Summary of Previous Week

Matthew:
- Mostly away on paternity leave
Shaun:
- Detailed Planning of 2.1.8/9 upgrades
- Started testing SRM 2.8-6 on certification
- Worked on preparation for PreProd stress testing
- Planning for LHCb Jamboree
- Slide prep for open day
Chris:
- Testing maximum number of job slots for root protocol with Raja
- Built 4 cold stand-by central castor servers (still need the final configuration and basic tests)
- Deploying disk servers
- DepMon duties
- Castor on Call duties
- Doing work related to Tier1 Security Group project
Cheney:
- ..
Tim:
- Drained CS5116, may have issues, no data loss
- T10K testing on preprod
Richard:
- Further tweaks to stress-testing suite in preparation for benchmarking exercise
Brian:
- Disk server removal
Jens:
- ..

Matthew:
- 2.1.8/2.1.9 strategy
- Polymorphic servers' 'morphing' scripts
- Tier1 talk
Shaun:
- LHCb Jamboree
- Progress Strategic Objectives
- Testing SRM 2.8-6
- Progressing Stress Testing on pre-prod
Chris:
- Finish configuring and testing cold stand-by central castor servers
- Continue doing work related to Tier1 Security Group project
- DepMon duties
- Castor on Call duties (Mon-Tue)
- Progress with Quattor tape server
- Stress tests on PreProd (part of castor upgrade plan)
- Prepare certification instance for 2.1.8 upgrade
- Preparation for 2.1.8/2.1.9 castor upgrade
Cheney:
- ..
Tim:
- More T10K testing prior to CMS migration
- Installation of new tape servers
Richard:
- Adding "random file size" feature to stress testing suite
- Running stress tests on pre-prod instance
Jens

ATLAS User causing SRM failures. Under investigation.
A checksum problem has been reported by ATLAS causing some transfer failures from the CE to the SE.
CMS migrations continue to be troublesome. Production team will start restarting migHunters if observed, but the nagios alert needs to be revisited since it does not seem to be working
Castor151 (part of Neptune RAC) rebooted Friday morning.

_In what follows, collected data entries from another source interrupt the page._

First-principles data

The (001) surface plane of LaPdSn (Pnma) (11.9 Å film) was studied in r²SCAN+SOC, where its electron work function equals 2.93 eV.

Within r2SCAN meta-GGA, the (101̄0) surface plane of Sc₆WSb₂ (P6̄2m) (13.1 Å film) is found to have an electron work function of 3.08 eV.

Within HSE06 hybrid DFT, the (010) surface of Mg2Ir3Zn3 (Amm2) (11.8 Å film) (remark: doubtful) is found to have an electron work function of 4.50 eV.

Within DFT-LDA, the (110) surface plane of Ba₂IrAuGe (P4/nmm) (4.3 Å film) (remark: doubtful) is found to have an electron work function of 2.50 eV.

{"compound": "In₃Al₂As₂Sb₃", "space_group": "Imm2", "method": "GGA-PBE", "calculated E_g [eV]": 0.00}
{"compound": "cubic perovskite lead metastannate", "method": "SCAN", "average electron effective mass [mₑ]": 0.27}
{"compound": "CoNiGe2", "space_group": "Pmn21", "method": "r²SCAN", "electronic density of states near the Fermi level (within about 0.2 eV) [states/eV per atom]": 0.343}
{"compound": "CoSi", "space_group": "Fm-3m", "method": "PET-OMat-S (machine-learned potential)", "average volume per atom [A^3/atom]": 12.7}
{"compound": "Zr₂AlC MAX phase", "system": "at 3 GPa", "method": "GGA-PBE", "average volume per atom [A^3/atom]": 17.0}
{"compound": "LaCoCuSi2", "space_group": "I-4m2", "method": "PET-OMat-S (machine-learned potential)", "average volume per atom [A^3/atom]": 16.6}
{"compound": "Ba2SrZr3O9", "space_group": "Pmm2", "method": "PBEsol+U", "remark": "doubtful", "hole effective mass (harmonic mean over directions) [mₑ]": 1.346}
{"compound": "NbMoPt₂", "space_group": "Pmm2", "method": "r²SCAN", "calculated E_g [eV]": 0.00}
{"compound": "GeTe (germanium monotelluride)", "system": "atomically thin sheet", "method": "rVV10", "ionisation energy [eV]": 4.49}
{"compound": "Ga₆PAs₅", "space_group": "P3m1", "method": "GGA-PBEsol", "average volume per atom [A^3/atom]": 22.2}
{"compound": "Mg₂ZrTiO₆", "space_group": "P4/mmm", "method": "r2SCAN+rVV10", "C33 [GPa]": 357.1, "C44 [GPa]": 58.33}
{"compound": "Hg2AsF", "space_group": "P-6m2", "system": "-0.75% biaxial strain in the (0001) plane", "method": "PET-OMat-S (machine-learned potential)", "average volume per atom [A^3/atom]": 24.4}
{"compound": "ordered Hf₀.₅Zr₀.₅O₂", "space_group": "P4/mmm", "system": "at 4 GPa", "method": "mBJ", "remark": "doubtful", "hole effective mass (harmonic mean over directions) [mₑ]": 0.773}
{"compound": "MnCo₂NiAl₄", "space_group": "Cmmm", "system": "Cmmm order with 71% unlike pairs", "method": "SevenNet-l3i5 (machine-learned potential)", "VRH shear modulus G [GPa]": 72.47, "Young's modulus E in the Hill approximation [GPa]": 189.8, "maximum zone-centre phonon frequency ω_max of the modelled cell [cm-1]": 374.9, "total-energy difference E − E(ordered Pmmm) [meV per atom]": 4.040}
{"compound": "AlSi₂TaO₈", "space_group": "I4̄m2", "system": "on the lattice of ScSi2TaO8", "method": "GGA-PBEsol", "calculated E_g^dir [eV]": 3.990}
{"compound": "BaSrCa₂Sn₂", "space_group": "Pmn2₁", "system": "+5.4% shear strain between [001] and [100]", "method": "DFT-LDA", "remark": "doubtful: the gap is so narrow that the bands may be inverted", "hole effective mass (harmonic mean over directions) [mₑ]": 0.411}
{"compound": "omeiite (OsAs2)", "space_group": "Pnnm", "method": "GGA-PBE", "average volume per atom [A^3/atom]": 17.4, "measured": "volume = 16.66 Å³/atom (298 K, diffraction)"}
{"compound": "HgO (mercury(II) oxide)", "space_group": "P3₂21", "system": "-0.75% uniaxial strain along [1-100]", "method": "r2SCAN+D3(BJ)-ATM", "minimum optical phonon frequency ω_min at the Γ point (imaginary modes negative) [cm-1]": 39.13, "one-third of the trace of the high-frequency dielectric tensor": 5.526, "directionally averaged long-wavelength refractive index": 2.351, "measured": "unstrained HgO (montroydite, orthorhombic, Pnma): refractive index = 2.5 (at 589 nm, single value)"}
{"compound": "TiSSe", "system": "atomically thin sheet", "method": "MS2", "remark": "doubtful", "work function Φ [eV]": 5.45}
{"compound": "FeSb (iron monoantimonide)", "space_group": "P6₃/mmc", "method": "GGA-PBE", "remark": "not the ground state", "mass density [g/cm^3]": 8.427, "average nearest-neighbor distance ⟨d_NN⟩ [Å]": 2.570, "unit-cell parameter a [Å]": 4.017, "unit-cell edge length c [Å]": 5.010, "average of the 8 shortest interatomic distances from the Fe site [Å]": 2.603, "measured": "density = 8.05 g/cm³ (hexagonal, X-ray diffraction), a = 4.06, c = 5.13 Å (NiAs type)"}
{"compound": "Li₂GeO₃ (lithium metagermanate)", "space_group": "Cmc2₁", "system": "+0.5% biaxial strain in the (010) plane", "method": "GGA-PBE", "average electron effective mass [mₑ]": 0.53}
{"compound": "In₄GaAlAs₆", "space_group": "P3m1", "method": "SCAN", "remark": "doubtful: the gap is so narrow that the bands may be inverted", "average electron effective mass [mₑ]": 0.03}
{"compound": "CdMnTe2", "space_group": "P3m1", "method": "PW91", "remark": "not the ground state; doubtful: the gap is so narrow that the bands may be inverted", "hole effective mass (harmonic mean over directions) [mₑ]": 0.202}
{"compound": "wurtzite beryllium sulphide", "system": "at 10 GPa", "method": "GW (G0W0@LDA)", "calculated E_g [eV]": 4.84, "measured": "BeS (F-43m) at ambient pressure: band gap = 5.5 eV"}
{"compound": "ordered AlSb₀.₅As₀.₅", "space_group": "P4̄m2", "method": "GGA-PBE", "hole effective mass (harmonic mean over directions) [mₑ]": 0.175, "VRH shear modulus G [GPa]": 33.39, "Young's modulus E in the Hill approximation [GPa]": 83.79, "C11 [GPa]": 107.5, "C12 [GPa]": 21.98}
{"compound": "NbRh", "space_group": "P4/mmm", "method": "GGA-PBE", "average volume per atom [A^3/atom]": 15.9, "measured": "volume = 15.38 Å³/atom (diffraction)"}
{"compound": "ScCl3", "space_group": "R-3", "method": "GW (G0W0@PBE)", "calculated E_g [eV]": 6.48}
{"compound": "K₄CuAgP₂", "space_group": "C2/m", "system": "+0.5% biaxial strain in the (100) plane", "method": "GGA-PBE", "hole effective mass (harmonic mean over directions) [mₑ]": 1.922}
{"compound": "As2S3", "system": "sheet", "method": "HSE", "E_vac − E_CBM [eV]": 3.41}
{"compound": "orthorhombic perovskite lanthanum chromium oxide", "system": "spins ferromagnetic", "method": "r2SCAN+rVV10", "total magnetic moment per atom [μB/atom]": 0.60}
{"compound": "ordered Hf₀.₂Ti₀.₈N", "space_group": "R3̄m", "system": "-1% biaxial strain in the (0001) plane", "method": "GFN1-xTB (tight binding)", "strain energy [meV per atom]": 1.968, "mean in-plane stress (negative in compression) [GPa]": -4.402}
{"compound": "ScCu2", "space_group": "I4/mmm", "method": "r2SCAN+rVV10", "formation energy from the elements [eV per atom]": -0.25}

No obvious reason, but it was pointed out that backups now run from this node having been moved from the previously flaky node - which has since been rock solid.
During disk server deployments we have again seen instances where not all the RPMs required have been installed (roll on quattor)

Entries in/planned to go to GOCDB None